_Your objective_
Your answer should consist of each line below that includes the word "PBEsol".

_Information supplied_
Relaxed structures: Li4SiGeS6

Biaxial strain was applied to Li4SiGeS6 in the (001) plane. Positive strain is tensile. Indices refer to the conventional cell of the ordered crystal (Cm). The atoms and the rest of the lattice relaxed, so that the only stress is the imposed one.

Li4SiGeS6 (Cm), relaxed in HSE06 (VASP):
{"group": "Cm", "cell": {"a": 6.736, "b": 11.446, "c": 6.734, "beta": 114.77}, "sites": [["Ge", "2a", 0.4786, 0, 0.521], ["Li", "4b", 0.0006, 0.332, 0.0025], ["Li", "4b", 0.4989, 0.3353, 0.4985], ["S", "2a", 0.3455, 0, 0.1387], ["S", "2a", 0.3608, 0.5, 0.6545], ["S", "4b", 0.3813, 0.1612, 0.6188], ["S", "4b", 0.3849, 0.3468, 0.1148], ["Si", "2a", 0.4818, 0.5, 0.0182]]}

Li4SiGeS6 (Cm), relaxed in PBEsol (VASP):
{"group": "Cm", "cell": {"a": 6.705, "b": 11.38, "c": 6.707, "beta": 114.65}, "sites": [["Ge", "2a", 0.0214, 0.5, 0.4787], ["Li", "4b", 0.0025, 0.1641, 0.5018], ["Li", "4b", 0.4995, 0.1671, 0.9965], ["S", "2a", 0.1369, 0, 0.3474], ["S", "2a", 0.1521, 0.5, 0.8632], ["S", "4b", 0.1154, 0.1547, 0.885], ["S", "4b", 0.1195, 0.3373, 0.3802], ["Si", "2a", 0.0175, 0, 0.9821]]}

Li4SiGeS6 (Cm), relaxed in SOGGA (VASP):
{"group": "Cm", "cell": {"a": 6.683, "b": 11.348, "c": 6.686, "beta": 114.76}, "sites": [["Ge", "2a", 0.0214, 0.5, 0.4786], ["Li", "4b", 0.0028, 0.1639, 0.5019], ["Li", "4b", 0.4996, 0.1672, 0.9961], ["S", "2a", 0.1369, 0, 0.348], ["S", "2a", 0.1514, 0.5, 0.8631], ["S", "4b", 0.1155, 0.1549, 0.8851], ["S", "4b", 0.1194, 0.3372, 0.3802], ["Si", "2a", 0.0174, 0, 0.9822]]}

Li4SiGeS6 (Cm), relaxed in vdW-DF-cx (SIESTA):
{"group": "Cm", "cell": {"a": 6.772, "b": 11.503, "c": 6.774, "beta": 114.43}, "sites": [["Ge", "2a", 0.4783, 0, 0.5213], ["Li", "4b", 0.0007, 0.3332, 0.005], ["Li", "4b", 0.4965, 0.3366, 0.4977], ["S", "2a", 0.348, 0, 0.1342], ["S", "2a", 0.3655, 0.5, 0.6526], ["S", "4b", 0.3798, 0.1639, 0.6207], ["S", "4b", 0.3847, 0.3451, 0.1147], ["Si", "2a", 0.4829, 0.5, 0.0174]]}

Li4SiGeS6 (Cm), -1.5% biaxial strain in the (001) plane, relaxed in HSE06 (VASP):
{"group": "Cm", "cell": {"a": 6.633, "b": 11.274, "c": 6.784, "beta": 114.49}, "sites": [["Ge", "2a", 0.0188, 0.5, 0.4772], ["Li", "4b", 0.003, 0.3326, 0.0019], ["Li", "4b", 0.0049, 0.1638, 0.5057], ["S", "2a", 0.1329, 0, 0.34], ["S", "2a", 0.148, 0.5, 0.8562], ["S", "4b", 0.1157, 0.1548, 0.8843], ["S", "4b", 0.1197, 0.3373, 0.3806], ["Si", "2a", 0.0156, 0, 0.9797]]}

Li4SiGeS6 (Cm), -1.5% biaxial strain in the (001) plane, relaxed in PBEsol (VASP):
{"group": "Cm", "cell": {"a": 6.604, "b": 11.208, "c": 6.771, "beta": 114.43}, "sites": [["Ge", "2a", 0.4813, 0, 0.5237], ["Li", "4b", 0.4933, 0.3368, 0.4929], ["Li", "4b", 0.4967, 0.1661, 0.9985], ["S", "2a", 0.3548, 0, 0.1432], ["S", "2a", 0.3699, 0.5, 0.6591], ["S", "4b", 0.3795, 0.1643, 0.6205], ["S", "4b", 0.3839, 0.3436, 0.1158], ["Si", "2a", 0.4853, 0.5, 0.0203]]}

Li4SiGeS6 (Cm), -1.5% biaxial strain in the (001) plane, relaxed in r2SCAN (VASP):
{"group": "Cm", "cell": {"a": 6.62, "b": 11.28, "c": 6.774, "beta": 114.16}, "sites": [["Ge", "2a", 0.0181, 0.5, 0.4774], ["Li", "4b", 0.0039, 0.3328, 0.0019], ["Li", "4b", 0.006, 0.1632, 0.5053], ["S", "2a", 0.1308, 0, 0.3404], ["S", "2a", 0.1467, 0.5, 0.8577], ["S", "4b", 0.1159, 0.1548, 0.8839], ["S", "4b", 0.1198, 0.3371, 0.3807], ["Si", "2a", 0.015, 0, 0.9794]]}

Li4SiGeS6 (Cm), -1.5% biaxial strain in the (001) plane, relaxed in SOGGA (VASP):
{"group": "Cm", "cell": {"a": 6.586, "b": 11.172, "c": 6.757, "beta": 114.61}, "sites": [["Ge", "2a", 0.4814, 0, 0.5238], ["Li", "4b", 0.4931, 0.3373, 0.4929], ["Li", "4b", 0.4962, 0.1659, 0.9982], ["S", "2a", 0.3554, 0, 0.1437], ["S", "2a", 0.3701, 0.5, 0.6592], ["S", "4b", 0.3797, 0.1646, 0.6204], ["S", "4b", 0.384, 0.3433, 0.1158], ["Si", "2a", 0.4854, 0.5, 0.0205]]}

Li4SiGeS6 (Cm), -1.5% biaxial strain in the (001) plane, relaxed in vdW-DF-cx (SIESTA):
{"group": "Cm", "cell": {"a": 6.671, "b": 11.33, "c": 6.846, "beta": 114.25}, "sites": [["Ge", "2a", 0.4815, 0, 0.524], ["Li", "4b", 0.4922, 0.3377, 0.4922], ["Li", "4b", 0.4964, 0.1659, 0.9991], ["S", "2a", 0.355, 0, 0.1411], ["S", "2a", 0.3727, 0.5, 0.6598], ["S", "4b", 0.379, 0.1656, 0.6213], ["S", "4b", 0.384, 0.3434, 0.1157], ["Si", "2a", 0.4858, 0.5, 0.0202]]}

Li4SiGeS6 (Cm), +1.5% biaxial strain in the (001) plane, relaxed in HSE06 (VASP):
{"group": "Cm", "cell": {"a": 6.835, "b": 11.618, "c": 6.694, "beta": 115.13}, "sites": [["Ge", "2a", 0.4765, 0, 0.5197], ["Li", "4b", 0.0017, 0.1654, 0.5023], ["Li", "4b", 0.0039, 0.3308, 0.0056], ["S", "2a", 0.34, 0, 0.1345], ["S", "2a", 0.3551, 0.5, 0.6502], ["S", "4b", 0.382, 0.1597, 0.6179], ["S", "4b", 0.3858, 0.3483, 0.1143], ["Si", "2a", 0.4798, 0.5, 0.017]]}

Li4SiGeS6 (Cm), +1.5% biaxial strain in the (001) plane, relaxed in PBEsol (VASP):
{"group": "Cm", "cell": {"a": 6.806, "b": 11.55, "c": 6.652, "beta": 114.95}, "sites": [["Ge", "2a", 0.4762, 0, 0.5194], ["Li", "4b", 0.0012, 0.1648, 0.5029], ["Li", "4b", 0.0039, 0.3321, 0.0082], ["S", "2a", 0.3416, 0, 0.1312], ["S", "2a", 0.3569, 0.5, 0.6468], ["S", "4b", 0.3815, 0.1611, 0.619], ["S", "4b", 0.3852, 0.3468, 0.1142], ["Si", "2a", 0.48, 0.5, 0.0159]]}

Li4SiGeS6 (Cm), +1.5% biaxial strain in the (001) plane, relaxed in r2SCAN (VASP):
{"group": "Cm", "cell": {"a": 6.822, "b": 11.624, "c": 6.675, "beta": 114.72}, "sites": [["Ge", "2a", 0.0233, 0.5, 0.4811], ["Li", "4b", 0.4971, 0.1686, 0.9936], ["Li", "4b", 0.498, 0.3351, 0.496], ["S", "2a", 0.1431, 0, 0.3513], ["S", "2a", 0.1594, 0.5, 0.868], ["S", "4b", 0.1148, 0.1518, 0.8854], ["S", "4b", 0.1179, 0.3401, 0.3821], ["Si", "2a", 0.0205, 0, 0.9834]]}

Li4SiGeS6 (Cm), +1.5% biaxial strain in the (001) plane, relaxed in SOGGA (VASP):
{"group": "Cm", "cell": {"a": 6.787, "b": 11.512, "c": 6.628, "beta": 115.08}, "sites": [["Ge", "2a", 0.0239, 0.5, 0.4808], ["Li", "4b", 0.4962, 0.1678, 0.9915], ["Li", "4b", 0.4986, 0.3355, 0.4964], ["S", "2a", 0.1435, 0, 0.354], ["S", "2a", 0.1583, 0.5, 0.8692], ["S", "4b", 0.1149, 0.1534, 0.8858], ["S", "4b", 0.1184, 0.3387, 0.3812], ["Si", "2a", 0.0201, 0, 0.9842]]}

Li4SiGeS6 (Cm), +1.5% biaxial strain in the (001) plane, relaxed in vdW-DF-cx (SIESTA):
{"group": "Cm", "cell": {"a": 6.874, "b": 11.675, "c": 6.71, "beta": 114.72}, "sites": [["Ge", "2a", 0.024, 0.5, 0.481], ["Li", "4b", 0.4962, 0.1675, 0.9901], ["Li", "4b", 0.4992, 0.3362, 0.4965], ["S", "2a", 0.1408, 0, 0.3537], ["S", "2a", 0.1585, 0.5, 0.8722], ["S", "4b", 0.1149, 0.1534, 0.8861], ["S", "4b", 0.1191, 0.3376, 0.3806], ["Si", "2a", 0.0198, 0, 0.9845]]}

Li4SiGeS6 (Cm), +3% biaxial strain in the (001) plane, relaxed in HSE06 (VASP):
{"group": "Cm", "cell": {"a": 6.936, "b": 11.789, "c": 6.661, "beta": 115.53}, "sites": [["Ge", "2a", 0.4744, 0, 0.5187], ["Li", "4b", 0.005, 0.166, 0.5057], ["Li", "4b", 0.0071, 0.3301, 0.0088], ["S", "2a", 0.3341, 0, 0.1307], ["S", "2a", 0.3495, 0.5, 0.6461], ["S", "4b", 0.3829, 0.1583, 0.6171], ["S", "4b", 0.3864, 0.3498, 0.1136], ["Si", "2a", 0.4776, 0.5, 0.0159]]}

Li4SiGeS6 (Cm), +3% biaxial strain in the (001) plane, relaxed in PBEsol (VASP):
{"group": "Cm", "cell": {"a": 6.906, "b": 11.72, "c": 6.604, "beta": 115.32}, "sites": [["Ge", "2a", 0.474, 0, 0.5179], ["Li", "4b", 0.0047, 0.1653, 0.5073], ["Li", "4b", 0.0071, 0.3314, 0.0123], ["S", "2a", 0.3356, 0, 0.1261], ["S", "2a", 0.3511, 0.5, 0.6416], ["S", "4b", 0.3824, 0.1596, 0.618], ["S", "4b", 0.3858, 0.3483, 0.1133], ["Si", "2a", 0.4777, 0.5, 0.0143]]}

Li4SiGeS6 (Cm), +3% biaxial strain in the (001) plane, relaxed in r2SCAN (VASP):
{"group": "Cm", "cell": {"a": 6.923, "b": 11.796, "c": 6.646, "beta": 115.18}, "sites": [["Ge", "2a", 0.4749, 0, 0.5184], ["Li", "4b", 0.0042, 0.165, 0.5063], ["Li", "4b", 0.0053, 0.3307, 0.01], ["S", "2a", 0.3358, 0, 0.1288], ["S", "2a", 0.352, 0.5, 0.6449], ["S", "4b", 0.3831, 0.1585, 0.6172], ["S", "4b", 0.3861, 0.3498, 0.1135], ["Si", "2a", 0.478, 0.5, 0.0155]]}

Li4SiGeS6 (Cm), +3% biaxial strain in the (001) plane, relaxed in SOGGA (VASP):
{"group": "Cm", "cell": {"a": 6.887, "b": 11.683, "c": 6.577, "beta": 115.43}, "sites": [["Ge", "2a", 0.0261, 0.5, 0.4824], ["Li", "4b", 0.4929, 0.1684, 0.9872], ["Li", "4b", 0.495, 0.3349, 0.4918], ["S", "2a", 0.1496, 0, 0.3596], ["S", "2a", 0.1645, 0.5, 0.8746], ["S", "4b", 0.1143, 0.1519, 0.8867], ["S", "4b", 0.1175, 0.3402, 0.3821], ["Si", "2a", 0.0225, 0, 0.9859]]}

Li4SiGeS6 (Cm), +3% biaxial strain in the (001) plane, relaxed in vdW-DF-cx (SIESTA):
{"group": "Cm", "cell": {"a": 6.976, "b": 11.847, "c": 6.656, "beta": 115.07}, "sites": [["Ge", "2a", 0.4737, 0, 0.5173], ["Li", "4b", 0.0043, 0.1643, 0.5084], ["Li", "4b", 0.0072, 0.3321, 0.0146], ["S", "2a", 0.3354, 0, 0.1223], ["S", "2a", 0.3531, 0.5, 0.6405], ["S", "4b", 0.3818, 0.161, 0.6183], ["S", "4b", 0.3858, 0.348, 0.1128], ["Si", "2a", 0.4778, 0.5, 0.0137]]}

Li4SiGeS6 (Cm), +3% biaxial strain in the (001) plane, other dimensions held, relaxed in HSE06 (VASP):
{"group": "Cm", "cell": {"a": 6.936, "b": 11.789, "c": 6.771, "beta": 115.42}, "sites": [["Ge", "2a", 0.4753, 0, 0.5203], ["Li", "4b", 0.0033, 0.1658, 0.5017], ["Li", "4b", 0.0054, 0.3306, 0.0051], ["S", "2a", 0.3362, 0, 0.1364], ["S", "2a", 0.352, 0.5, 0.6523], ["S", "4b", 0.3829, 0.1582, 0.6172], ["S", "4b", 0.3865, 0.3497, 0.1136], ["Si", "2a", 0.4785, 0.5, 0.0176]]}

Li4SiGeS6 (Cm), +3% biaxial strain in the (001) plane, other dimensions held, relaxed in PBEsol (VASP):
{"group": "Cm", "cell": {"a": 6.906, "b": 11.72, "c": 6.742, "beta": 115.3}, "sites": [["Ge", "2a", 0.4754, 0, 0.5199], ["Li", "4b", 0.0022, 0.1649, 0.5026], ["Li", "4b", 0.0046, 0.3316, 0.0068], ["S", "2a", 0.3385, 0, 0.1334], ["S", "2a", 0.3546, 0.5, 0.6498], ["S", "4b", 0.3825, 0.1596, 0.6178], ["S", "4b", 0.386, 0.3483, 0.1137], ["Si", "2a", 0.479, 0.5, 0.0169]]}

Li4SiGeS6 (Cm), +3% biaxial strain in the (001) plane, other dimensions held, relaxed in r2SCAN (VASP):
{"group": "Cm", "cell": {"a": 6.923, "b": 11.796, "c": 6.75, "beta": 115.05}, "sites": [["Ge", "2a", 0.4757, 0, 0.5196], ["Li", "4b", 0.0032, 0.1651, 0.5031], ["Li", "4b", 0.0038, 0.331, 0.0064], ["S", "2a", 0.3373, 0, 0.1337], ["S", "2a", 0.3542, 0.5, 0.6506], ["S", "4b", 0.3833, 0.1584, 0.6172], ["S", "4b", 0.3859, 0.3497, 0.1137], ["Si", "2a", 0.4784, 0.5, 0.017]]}

Li4SiGeS6 (Cm), +3% biaxial strain in the (001) plane, other dimensions held, relaxed in SOGGA (VASP):
{"group": "Cm", "cell": {"a": 6.887, "b": 11.683, "c": 6.724, "beta": 115.45}, "sites": [["Ge", "2a", 0.4755, 0, 0.5198], ["Li", "4b", 0.0022, 0.1649, 0.5032], ["Li", "4b", 0.0043, 0.3319, 0.0068], ["S", "2a", 0.3388, 0, 0.1334], ["S", "2a", 0.3544, 0.5, 0.6493], ["S", "4b", 0.3826, 0.1597, 0.6176], ["S", "4b", 0.386, 0.3481, 0.1137], ["Si", "2a", 0.4791, 0.5, 0.0169]]}

Li4SiGeS6 (Cm), +3% biaxial strain in the (001) plane, other dimensions held, relaxed in vdW-DF-cx (SIESTA):
{"group": "Cm", "cell": {"a": 6.976, "b": 11.847, "c": 6.81, "beta": 115.09}, "sites": [["Ge", "2a", 0.4757, 0, 0.5197], ["Li", "4b", 0.0014, 0.1639, 0.5032], ["Li", "4b", 0.004, 0.3325, 0.0085], ["S", "2a", 0.3388, 0, 0.1302], ["S", "2a", 0.3575, 0.5, 0.6495], ["S", "4b", 0.3821, 0.1609, 0.618], ["S", "4b", 0.386, 0.348, 0.1132], ["Si", "2a", 0.4793, 0.5, 0.0166]]}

_Answer to this task_
Li4SiGeS6 (Cm), relaxed in PBEsol (VASP):
Li4SiGeS6 (Cm), -1.5% biaxial strain in the (001) plane, relaxed in PBEsol (VASP):
Li4SiGeS6 (Cm), +1.5% biaxial strain in the (001) plane, relaxed in PBEsol (VASP):
Li4SiGeS6 (Cm), +3% biaxial strain in the (001) plane, relaxed in PBEsol (VASP):
Li4SiGeS6 (Cm), +3% biaxial strain in the (001) plane, other dimensions held, relaxed in PBEsol (VASP):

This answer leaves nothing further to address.